Does Intraorganizational Network Embeddedness Improve Salespeople's Effectiveness? A Task Contingency Perspective
Journal of Personal Selling & Sales Management, vol. XXXII, no. 2 (spring 2012), pp. 187-205
19 Pages Posted: 17 Nov 2015 Last revised: 19 Feb 2016
Date Written: 2012
Using a two-phase research methodology, this study investigates the relationship between salespeople’s intraorganizational network embeddedness and their sales effectiveness. Following the findings of the exploratory research, we first distinguish salespeople’s intraorganizational networks on the basis of their content — work versus social networks — and their tie activation frequency. Next, we focus on three main sales tasks, opportunity-identification, solution-creation, and closing the deal, and uncover that overcoming the challenges of each sales task requires mobilizing particular intraorganizational resources. We show that work and social networks give access to different sets of resources, and we develop a contingency model that explains which networks and network ties are likely to be more instrumental for salespeople’s effectiveness at each sales task. In the second phase of the research, we test the contingency model using a sociometric method.
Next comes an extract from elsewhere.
"the surface with 1 Br on its Zn atom and 1 F fewer", "formula": "Zn₆₄O₄₈BrF₃₁", "other_starts_relaxed_by_dft_lie_higher_by_eV": [0.0, 0.06], "bonded_neighbours_Å": {"Zn130": "F143 1.94, F121 2.07, F138 2.30, O116 1.99, Br144 2.39"}, "bonds_that_tie_it_to_the_surface_Å": {"Zn130": [1.94, 1.99, 2.07, 2.3]}, "ligands'_bonds_to_metal_atoms_Å": ["Br: Br144–Zn130 2.39, Br144–Zn135 2.42"], "rise_from_its_starting_place_Å": 0.05, "bader_charges_e": {"Zn130": 1.33, "Br144": -0.47}, "gap_eV": {"r²SCAN+rVV10": 1.77, "HSE06-D3(BJ)": 3.0}, "dipole_e_Å": -0.01}, {"state": "the surface with 2 Br on its Zn atom and 2 F fewer", "formula": "Zn₆₄O₄₈Br₂F₃₀", "other_starts_relaxed_by_dft_lie_higher_by_eV": [0.0, 0.33, 0.33], "bonded_neighbours_Å": {"Zn130": "O116 1.99, F121 2.07, F138 2.29, Br143 2.44, Br144 2.45"}, "bonds_that_tie_it_to_the_surface_Å": {"Zn130": [1.99, 2.07, 2.29]}, "ligands'_bonds_to_metal_atoms_Å": ["Br: Br143–Zn130 2.44, Br143–Zn135 2.39", "Br: Br144–Zn130 2.45, Br144–Zn132 2.39"], "rise_from_its_starting_place_Å": 0.09, "bader_charges_e": {"Zn130": 1.24, "Br143": -0.48, "Br144": -0.51, "sum over the ligands": -0.98}, "gap_eV": {"r²SCAN+rVV10": 1.74, "HSE06-D3(BJ)": 2.9}, "band_edges_from_the_vacuum_eV": {"r²SCAN+rVV10": {"highest_filled": -7.74, "lowest_empty": -6.0}, "HSE06-D3(BJ)": {"highest_filled": -8.58, "lowest_empty": -5.67}}, "dipole_e_Å": 0.05, "positions_Å": "O116 0.64 7.17 16.31; F121 1.81 4.51 16.91; Zn130 0.22 5.67 17.56; Zn132 2.02 8.01 17.65; Zn135 -1.47 2.32 17.66; F138 -1.02 4.78 15.86; Br143 -1.48 4.43 18.79; Br144 1.09 6.86 19.52"}, {"state": "HBr", "formula": "HBr", "bonded_neighbours_Å": {"H1": "Br2 1.42"}, "bader_charges_e": {"H1": 0.13, "Br2": -0.13}}, {"state": "HF", "formula": "HF", "bonded_neighbours_Å": {"H1": "F2 0.92"}, "bader_charges_e": {"H1": 0.72, "F2": -0.72}}, {"state": "the surface without its Zn atom and 2 F", "formula": "Zn₆₃O₄₈F₃₀", "other_starts_relaxed_by_dft_lie_higher_by_eV": [0.12, 0.54, 0.57], "bonded_neighbours_Å": {"F141": "Zn113 2.04, Zn101 2.05, Zn132 2.16", "F122": "Zn110 1.92, Zn115 1.98", "Zn113": "O126 1.84, O97 1.94, F124 1.99, F141 2.04", "Zn112": "O127 1.84, O95 1.94, F124 1.99, F106 2.04", "Zn101": "O99 1.93, O79 1.94, O76 1.96, F141 2.05", "Zn135": "O128 1.86, O120 1.96, F139 1.93, F106 2.23", "Zn91": "O78 1.94, O96 1.94, O76 1.95, F106 2.04", "O117": "Zn90 1.93, Zn109 1.94, Zn132 1.97, Zn130 2.05"}, "gap_eV": {"r²SCAN+rVV10": 1.8, "HSE06-D3(BJ)": 3.09}, "dipole_e_Å": 0.03, "positions_Å": "Zn91 -0.54 4.08 14.19; Zn101 1.22 6.85 14.25; Zn112 -2.98 5.39 16.13; Zn113 -1.09 8.41 16.19; O117 2.30 10.07 16.04; F122 2.46 4.15 17.10; Zn135 -1.55 2.36 17.23; F141 0.70 7.43 16.14"}, {"state": "ZnBr₂", "formula": "ZnBr₂", "bonded_neighbours_Å": {"Zn1": "Br2 2.19, Br3 2.19"}, "bader_charges_e": {"Zn1": 0.95, "Br2": -0.47, "Br3": -0.47}, "homo_lumo_gap_eV": {"r²SCAN+rVV10": 5.29, "HSE06-D3(BJ)": 6.05}, "positions_Å": "Zn1 8.00 8.00 8.00; Br2 9.18 6.50 6.92; Br3 6.83 9.50 9.08"}, {"state": "ZnF₂", "formula": "ZnF₂", "bonded_neighbours_Å": {"Zn1": "F3 1.71, F2 1.71"}, "bader_charges_e": {"Zn1": 1.36, "F3": -0.68}}, {"state": "SiBr₄", "formula": "SiBr₄", "bonded_neighbours_Å": {"Si1": "Br4 2.19, Br3 2.19, Br5 2.19, Br2 2.19"}, "bader_charges_e": {"Si1": 2.72, "Br5": -0.68}}, {"state": "SiFBr₃", "formula": "SiBr₃F", "bonded_neighbours_Å": {"Si1": "F2 1.58, Br3 2.18, Br4 2.18, Br5 2.18"}, "bader_charges_e": {"Si1": 2.94, "F2": -0.86, "Br5": -0.69}}]}, "run_times": ["r²SCAN+rVV10 relaxation in our DFT code, with the learned potential PET-MAD choosing the steps, 15 runs (141 to 144 atoms): 41 to 188 s each on 16 vCPUs (AMD EPYC, Intel Xeon, Intel Xeon 6975P-C).", "r²SCAN+rVV10 single point in our DFT code, with a search for lower electronic states, 15 runs (141 to 144 atoms): 67 to 488 s each on 16 vCPUs (AMD EPYC, Intel Xeon, Intel Xeon 6975P-C).", "search for low forms with the learned potential PET-MAD and D3(BJ), 8 runs (141 to 144 atoms): 869 to 4,819 s each on 16 vCPUs (AMD EPYC, Intel Xeon).", "search for low forms with the learned potential PET-MAD and D3(BJ) (144 atoms): 1,918 s on 32 vCPUs (AMD EPYC).", "rev-vdW-DF2 single point in our DFT code, with a search for lower electronic states, 5 runs (141 to 144 atoms): 46 to 89 s each on 16 vCPUs (AMD EPYC, Intel Xeon 6975P-C).", "RPBE single point in our DFT code, with a search for lower electronic states, 5 runs (141 to 144 atoms): 33 to 99 s each on 16 vCPUs (AMD EPYC, AMD EPYC 9R45, Intel Xeon).", "HSE06-D3(BJ) single point in our DFT code, with a search for lower electronic states, 2 runs (144 atoms): 15 to 16 s each on one H200.", "ωB97M-V single point in our DFT code, with a search for lower electronic states, 2 runs (144 atoms): 29 to 34 s each on one H200.", "HSE06-D3(BJ) single point in our DFT code, with a search for lower electronic states, 3 runs (141 to 144 atoms): 310 to 509 s each on 16 vCPUs (AMD EPYC, Intel Xeon).", "ωB97M-V single point in our DFT code, with a search for lower electronic states, 3 runs (141 to 144 atoms): 937 to 1,202 s each on 16 vCPUs (AMD EPYC).", "search for a molecule's low forms with the learned potential OrbMol-v2, 6 runs (2 to 5 atoms): 9 to 16 s each on 8 vCPUs (AMD EPYC, Intel Xeon).", "r²SCAN+rVV10 relaxation of a molecule in our DFT code, with the learned potential OrbMol-v2 choosing the steps, 6 runs (2 to 5 atoms): 12 to 22 s each on 16 vCPUs (AMD EPYC).", "r²SCAN+rVV10 single point of a molecule in our DFT code, with a search for lower electronic states, 6 runs (2 to 5 atoms): 30 to 40 s each on 8 vCPUs (AMD EPYC).", "rev-vdW-DF2 single point of a molecule in our DFT code, with a search for lower electronic states, 6 runs (2 to 5 atoms): 16 to 39 s each on 8 vCPUs (AMD EPYC).", "RPBE single point of a molecule in our DFT code, with a search for lower electronic states, 6 runs (2 to 5 atoms): 9 to 18 s each on 8 vCPUs (AMD EPYC).", "HSE06-D3(BJ) single point of a molecule in our DFT code, with a search for lower electronic states, 3 runs (2 to 3 atoms): 19 to 22 s each on 8 vCPUs (AMD EPYC).", "ωB97M-V single point of a molecule in our DFT code, with a search for lower electronic states, 3 runs (2 to 3 atoms): 59 to 66 s each on 8 vCPUs (AMD EPYC).", "HSE06-D3(BJ) single point of a molecule in our DFT code, with a search for lower electronic states, 3 runs (3 to 5 atoms): 9 to 11 s each on one H200.", "ωB97M-V single point of a molecule in our DFT code, with a search for lower electronic states, 2 runs (3 to 5 atoms): 17 to 19 s each on one H200.", "ωB97M-V single point of a molecule in our DFT code, with a search for lower electronic states (5 atoms): 17 s on one H100."]}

The results indicate that for effectiveness in opportunity-identification, social as opposed to work networks are most instrumental. For effectiveness in solution-creation, work rather than social networks are more critical. And for closing the deal, both work networks and social networks are important. Furthermore, salespeople who have frequently activated network ties are consistently more effective than salespeople who may have many ties but who activate them less frequently.